Right -- the augmentation suggestion was the inspiration, but I'm pretty confident all contests would suffer less from strange special cases if subtraction were used everywhere. I really want to apply this to extended contests, too, but that becomes more difficult: how does the disadvantaged party roll against a -11? Treat it as 9w-1 (meaning one bump-*down*) is probably the answer, but that seems to stack the deck against the underdog even worse. Plus the fact that *group* contests suddenly require lots more arithmetic... maybe just have each side roll against their skill alone? But then two Heroes fighting always inflict a -x2 AP loss to the other, so having the higher skill even by just one point uniquely determines the victor, and that's no fun. Hmmm. Needs more work. OTOH, the extended contest system needs somewhat less changing IMO because the multiple rolls involved tend to smooth out some of the one-die-decides-it weirdnesses.

> I'd go with how close, myself, if it's really necessary to
> discriminate that finely.

Well, I'd at least like to maintain the possibility of "Injured (-50%)" as a level between "Hurt (-1)" and "Dead".

> After all, that's what one often does "informally", when judging
> "how good a success" a given result really is. "A 2? OK, I'll give
> him the _juicy_ rumour..."

Hmm. Good point. I was just afraid this was the primrose path back into modular arithmetic weirdness land.

I think my current leaning is to roll the same contest again, and if it's a victory adjust up one level and if a loss down one. For example, a simple contest of 4w vs. 17 in my first-version alternate system is resolved as an ability test against 17, giving Complete Victory on a 1, Minor Victory on 2-17, Minor Defeat on 18-19 and Complete Defeat on 20. The modified suggestion is to roll another die: on a 1-17, Minor Victory becomes Major Victory, Minor Defeat becomes Marginal Defeat, etc.; while on a 18-20 shift Complete Victory to Major Victory, Minor Victory to Marginal Victory, etc.
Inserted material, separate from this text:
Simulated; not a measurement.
{"formula": "CoFe2Br8", "space_group": "C2/m", "property": "relaxed structure and formation energy", "method": {"name": "r²SCAN+U+rVV10 (U = 2.3 eV on Co and 2.5 eV on Fe)", "program": "dft", "known_error": "On oxides and halides with a U in our tests, it missed measured formation enthalpies by 0.03 eV per atom and volumes by 2% on average. Its competing phases and elements may have used any of our builds. Put on one zero, their energies agreed within 0.13 meV per atom in nine of ten, but about one magnetic run in fifty ended in another state."}, "notes": ["A learned potential took the relaxation's first steps, and DFT finished it. No distortion of lower symmetry was looked for, except any that an order of spins or orbitals brings, so the crystal may be unstable against one.", "The hull is built from a list of measured and predicted phases of these elements, in the same method. Most of those were relaxed by a learned potential and then loosely by DFT, which in a few left the potential's cell as it was.", "The energies of the metals with a U, and of O₂, F₂ and Cl₂, each have a shift that is fitted to measured formation enthalpies.", "A label such as Br1 counts that element's sites, in the structure's order.", "The formation energy is relative to Co's fitted energy, Fe's fitted energy and solid Br₂.", "Our list of phases has no other structure of this formula, so none was compared.", "Its gap is called direct or indirect in the zone of the magnetic cell, which is twice as large as the crystal's primitive cell and folds its bands.", "In our tests on five chlorides and bromides, the gap in r²SCAN with a U was up to 1.5 eV too narrow.", "r²SCAN+U+rVV10 can choose the wrong magnetic order, or give one to a crystal that really has none."], "caution": "Some of these results are doubtful; see the notes after them.", "values": {"formation_energy_eV_per_atom": -0.612, "energy_above_hull_meV_per_atom": 52, "band_gap_eV": 2.0, "gap_is_direct": false, "least_direct_gap_eV": 2.07, "density_g_per_cm3": 4.13, "volume_Å3_per_atom": 29.59, "magnetic_order": "antiferromagnetic", "kind_of_order_is_decided_in_this_method": true, "net_moment_μB_per_formula_unit": 0.0, "dimensions_of_bonding": 1, "is_polar": false, "nearest_neighbours_Å": {"Fe–Br": 2.29, "Co–Br": 2.59}, "neighbours": {"Co": "6 Br (4 at 2.59 and 2 at 2.64 Å) [CoBr₆ octahedron]", "Fe": "4 Br (1 at 2.29, 1 at 2.37 and 2 at 2.39 Å) [FeBr₄ tetrahedron, angles 99 to 113°]", "Br1": "1 Fe at 2.37 Å and 1 Co at 2.64 Å (Fe–Br–Co 124°)", "Br2": "1 Fe at 2.29 Å", "Br3": "1 Fe at 2.39 Å and 1 Co at 2.59 Å (Fe–Br–Co 85°)"}, "shortest_distances_of_other_pairs_Å": {"Co–Fe": 3.37}, "lowest_mixture_of_other_formulas": [{"formula": "FeBr3", "space_group": "R-3", "share_of_atoms": 0.727, "formation_energy_eV_per_atom": -0.658, "structure_is_from": "the Materials Project"}, {"formula": "CoBr2", "space_group": "P-3m1", "share_of_atoms": 0.273, "formation_energy_eV_per_atom": -0.679, "structure_is_from": "the Materials Project"}], "energy_above_that_mixture_meV_per_atom": 52}, "structure": {"cell": {"a": 13.23, "b": 7.845, "c": 6.278, "beta": 87.6}, "sites": [["Co", "2a", 0, 0, 0], ["Fe", "4i", 0.1728, 0, 0.3805], ["Br", "4i", 0.168, 0, 0.7578], ["Br", "4i", 0.3402, 0, 0.2697], ["Br", "8j", 0.0814, 0.2313, 0.2336]], "relaxed_in": "r²SCAN+U+rVV10 (U = 2.3 eV on Co and 2.5 eV on Fe)", "before_relaxation": {"source": "a calculated one from the Open Quantum Materials Database", "space_group": "C2/m", "cell": {"a": 13.966, "b": 8.587, "c": 6.238, "beta": 93.35}, "sites": [["Co", "2a", 0, 0, 0], ["Fe", "4i", 0.163, 0, 0.4073], ["Br", "4i", 0.1498, 0, 0.7812], ["Br", "4i", 0.3235, 0, 0.3443], ["Br", "8j", 0.0732, 0.2045, 0.2238]]}}, "notes_on_the_results": {"notes": ["The crystal's relaxation moved far from the starting structure.", "Through its 6 Br, Co shares edges with 2 Fe, and corners with 2 Fe. Through its 4 Br, Fe shares an edge with 1 Co, and a corner with 1 Co.", "The strongest bonds, judged by their lengths, form chains, and the shortest contact between those is Br–Br at 3.82 Å.", "Occupations of the d shells' natural orbitals, out of 1 for each spin, with U = 2.3 eV on Co and 2.5 eV on Fe: Co, majority 1.00 × 4, 0.99 and minority 1.00, 0.98, 0.17, 0.14, 0.04; Fe, majority 1.00 × 5 and minority 0.29 × 2, 0.25, 0.14, 0.10.", "The electrons with a U may settle in several states, and this is the lowest that a search found in this cell."]}, "run_times": {"relaxation_and_ground_state": ["The learned potential PET-OMat, first guess at the structure, which DFT may not use (11 atoms): 11 s on 4 vCPUs (Intel Xeon).", "r²SCAN+U+rVV10 single point, 11 runs (11 atoms): from 6 s (24 k-points, light settings) to 20 s (24 k-points, spin-polarised) on 4 vCPUs (Intel Xeon), summing to 2.3 min.", "r²SCAN+U+rVV10 single point, 18 runs (spin-polarised, light settings): from 4 s (22 atoms, 12 k-points) to 93 s (22 atoms, 18 k-points) on 16 vCPUs, summing to 4.0 min.", "r²SCAN+U+rVV10 search for the lowest filling of the orbitals, 2 runs (9 k-points, spin-polarised, light settings): 62 s (22 atoms) and 1.8 min (11 atoms) on 4 vCPUs (Intel Xeon).", "r²SCAN+U+rVV10 relaxation, 5 runs (spin-polarised): from 8 s (11 atoms, 30 k-points, 2 steps) to 24 s (22 atoms, 60 k-points, 2 steps) on 16 vCPUs, summing to 71 s.", "r²SCAN+U+rVV10 single point with band energies, 3 runs (22 atoms, 60 k-points, spin-polarised): from 10 s (bands at 11 k-points) to 38 s (bands at 46 k-points) on 16 vCPUs, summing to 79 s.", "Together these used 2.1 vCPU-hours."]}}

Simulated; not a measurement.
{"formula": "RbSrFe2Br8", "space_group": "P1", "property": "effective masses", "method": {"name": "r²SCAN+U+rVV10 without spin–orbit coupling or phonons, as the bare bands' conductivity masses, averaged over each edge's carriers at 300 K", "program": "The DFT code and BoltzTraP2 26.3.1"}, "notes": ["A carrier's mass is the harmonic mean over directions.", "The distance to the next band is the least at one k-point, among the states within 0.1 eV of the edge.", "The moments are held in their order, which a real crystal may have lost at 300 K. Another order, even of nearly the same energy, can halve or double a heavy mass.", "Values are capped at 50 mₑ. A heavier mass is only rough, and the interpolation's noise can make it far too light.", "These masses can depend strongly on the U, and with the same U two codes differed by a quarter in one of our tests. Real carriers in such a crystal may hop as small polarons, which are left out.", "The remaining notes are on the crystal's structure and ground state.", "In our tests on five chlorides and bromides, the gap in r²SCAN with a U was up to 1.5 eV too narrow.", "r²SCAN+U+rVV10 can choose the wrong magnetic order, or give one to a crystal that really has none.", "With a U, an order of the d orbitals can distort a crystal far more than it really does."], "caution": "Some of these results are doubtful; see the notes after them.", "values": {"electron_mass_mₑ": 38, "electron_masses_by_direction_mₑ": {"along b": 13, "at 3° from the normal to the bc plane": "over 50", "normal to the ab plane": "over 50"}, "electron_density_of_states_mass_mₑ": 13, "effective_density_of_conduction_states_at_300_K_per_cm3": 1.2e+21, "distance_to_the_next_conduction_band_of_its_spin_eV": 0.01, "hole_mass_mₑ": 29, "hole_masses_by_direction_mₑ": {"along b": 10, "at 3° from the normal to the bc plane": "over 50", "normal to the ab plane": "over 50"}, "hole_density_of_states_mass_mₑ": 12, "effective_density_of_valence_states_at_300_K_per_cm3": 9.8e+20, "distance_to_the_next_valence_band_of_its_spin_eV": 0.54}, "structure": {"cell": {"a": 6.159, "b": 6.469, "c": 11.21, "alpha": 86.59, "beta": 86.35, "gamma": 65.02}, "sites": [["Rb", "1a", 0, 0, 0], ["Sr", "1a", 0.9294, 0.095, 0.4636], ["Fe", "1a", 0.2436, 0.3649, 0.2288], ["Fe", "1a", 0.624, 0.5868, 0.7195], ["Br", "1a", 0.1789, 0.7525, 0.2735], ["Br", "1a", 0.2375, 0.8899, 0.7015], ["Br", "1a", 0.3925, 0.243, 0.0293], ["Br", "1a", 0.4342, 0.1113, 0.4034], ["Br", "1a", 0.5923, 0.238, 0.7035], ["Br", "1a", 0.765, 0.6067, 0.9037], ["Br", "1a", 0.8257, 0.3922, 0.2388], ["Br", "1a", 0.8957, 0.5851, 0.5594]], "relaxed_in": "r²SCAN+U+rVV10 (U = 2.5 eV on Fe)", "starting_structure": "a calculated one from the Alexandria database"}, "ground_state": {"method": "r²SCAN+U+rVV10", "program": "dft", "energy_above_hull_meV_per_atom": 54, "magnetic_order": "antiferromagnetic"}, "notes_on_the_results": {"notes": ["Electrons: 13.3 mₑ along b, 390 at 3° from the normal to the bc plane and 1000 normal to the ab plane, with a harmonic mean of 38.2. Their density-of-states mass, with all bands and valleys, is 13.2 mₑ. At the edge's own wavevector, the next band of its spin lies 0.07 eV higher. Among the states within 0.1 eV of the edge, that vertical distance falls to about 0.01 eV.", "Holes: 10.1 mₑ along b, 180 at 3° from the normal to the bc plane and 5700 normal to the ab plane, with a harmonic mean of 28.5. Their density-of-states mass, with all bands and valleys, is 11.5 mₑ. At the edge's own wavevector, the next band of its spin lies 0.67 eV lower. Among the states within 0.1 eV of the edge, that vertical distance falls to about 0.54 eV.", "The magnetic cell is twice as large as the crystal's primitive cell. That folds the bands, so the next band can be the same one, brought from another wavevector.", "The remaining notes are on the crystal's structure and ground state.", "The crystal's relaxation began in space group P-3 with 12 atoms in the primitive cell, and didn't keep that symmetry."], "on_the_method": {"known_error": "We have no test on magnets or on bands as narrow as its electrons' and holes', whose masses depend strongly on the functional and the U, and whose real carriers often hop as small polarons."}}, "run_times": {"this_property": ["r²SCAN+U+rVV10 single point with band energies, 5 runs (24 atoms, 54 k-points, spin-polarised): from 49 s (bands at 1 k-point) to 8.7 min (bands at 320 k-points) on 16 vCPUs (Intel Xeon), summing to 23 min.", "BoltzTraP2, band interpolation and Boltzmann transport (24 atoms, 12 bands, 101 irreducible k-points): 2 s on 4 vCPUs (AMD EPYC).", "Together these used 6.0 vCPU-hours."]}}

Yes, we're back to rolling two dice, but at least there's no chart lookup; and for sufficiently large differences (+30 or more) the second roll can't fail, so you always shift the 1-in-20 Minor Victory up to a Major.

> > For example, one species of deer in Anaxial's Roster is supposed
> > to try to augment with an ability of just *10*, which is either
> > useless or foolish under standard rules.
>
> Be fair, it's worth an expected net +0.0875, to be precise. ;-)

Hmm, 10 vs. 5 loses more often than it wins, due to the "both contestants lose" phenomenon; my calculations put the expected net at *negative* 0.12... (at least) one of our programs appears to be wrong. Remember that 10 vs. 5 is harder than 10w vs. 5w, due to the operation of the mastery cancellation special rule. A further plug: any rule based on subtraction of opposing abilities means there's no need for a mastery special rule.